Only 4 months on, here’s some music I’ve been really enjoying recently.
Rita Revell – Folded Volume 33 (Nice Music Label)
As with almost all of what I listen to and write up here, this is an instrumental album that’s predominantly electronic. But beyond that I find it pretty hard to say something about. You might just find it another mellow electronic listen, I find it somehow both diverse and cohesive. There’s nothing here that, at least in the context, I could put a specific genre on, and I enjoy that about it. Some tracks have loops of what I’m sure is guitar, other things sound like the most lo-fi techno, others are like some lost soundtrack from decades past. Really intriguing as much as anything, and has stood up to repeated listens.
In Transit – In Transit (FELT)
If you’re into dance music you might know of 2562 or A Made Up Sound, older aliases of this same guy, Dave Huisman. I really enjoyed his two dancier EPs he dropped in 2025 under the alias ex_libris, but I’ve also found this album worth multiple spins. It’s also from 2025 and showed up on a bunch of end of year lists, but the tracks were apparently shelved for 10 years.
It’s sort of ambient, in that way that most definitely comes out of dance music: swirling synth pads, the textures of sampled records, occasional housey chords or trance-y gated sounds, and drum machine rhythms kind of broken down into (mostly) sparse fragments. And dub effects! Plenty of dub effects.
Lia Kohl – Normal Sounds (Moon Glyph)
I enthused previously about Lia Kohl’s only 16-minute long, 16-track album and content-wise this previous album is pretty similar, even if structurally it’s a bit different (7 tracks about the length of pop or rock songs). This album really clicked for me on a relisten, about a year after its release. I now find it quite beautiful. Even the quite fierce buzz of the opening moments.
Tracks look like they are named after one or two field recordings (almost always machinery – don’t misinterpret “field” here) and Kohl builds on these with cello or synth, occasionally with a collaborator. So that opening track is just called “Tennis Court Light, Snow”, and guess what you get?
The basically untouched recordings and their musical complements work together so, so well. Like “Car Alarm, Turning Signal” starts predominantly with a cloud of instruments and then when an alarm starts up it just sound like another instrument in a slightly weird chamber ensemble. Good times!
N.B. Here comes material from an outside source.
First-principles data

NaInSb3As in Pnma | DFT (r2SCAN) | magnetic moment 0.0 μB/atom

Pablo Diserens & Ludwig Berger – Tracing Basalt in the Onsernone Valley (Forms of Minutiae)
More field recordings, but really different sounds, mostly focused on nature and maybe it’s the name that has me imagining pastoral scenes. “Basalt” in the title is a person, and if you click through on the above player and read the album notes there’s this whole story of who they were and how this relates to the album.
Unlike with Kohl’s really prosaic descriptions and apparently unprocessed recordings, I don’t really know what to make of any aspect of this album, from the titles and backstory through to trying to picture what’s actually happening in the audio. How much is processed? Initiated by someone? Added to with instruments? There are some of the latter later on in the album, but most tracks could just be field recordings, perhaps quite squashed and boosted to give a lot of presence to smaller sounds. Perhaps edited, timing-wise too, but never in an obvious way.
Jeremy Hyman – Low Air (self-released)
Maaaaybe saving the best for last, because I have been really, really enjoying this one.
A little bit in the territory of the In Transit record, this is definitely someone who makes dance music, but making more mellow stuff that is often without drums. The opening track has a kind of jazzy shuffle to it, and another 3 of the 8 tracks head in pretty clear housey directions, but the others are quite beautiful ambient synth noodles. And I should be clear that however strong the dance influences all tracks are very chilled out.
I’m tempted to bust out the “Balearic” word (too late) or even suggest it’s a throwback to when people used to say “ambient house” and mean it, about 35 years ago.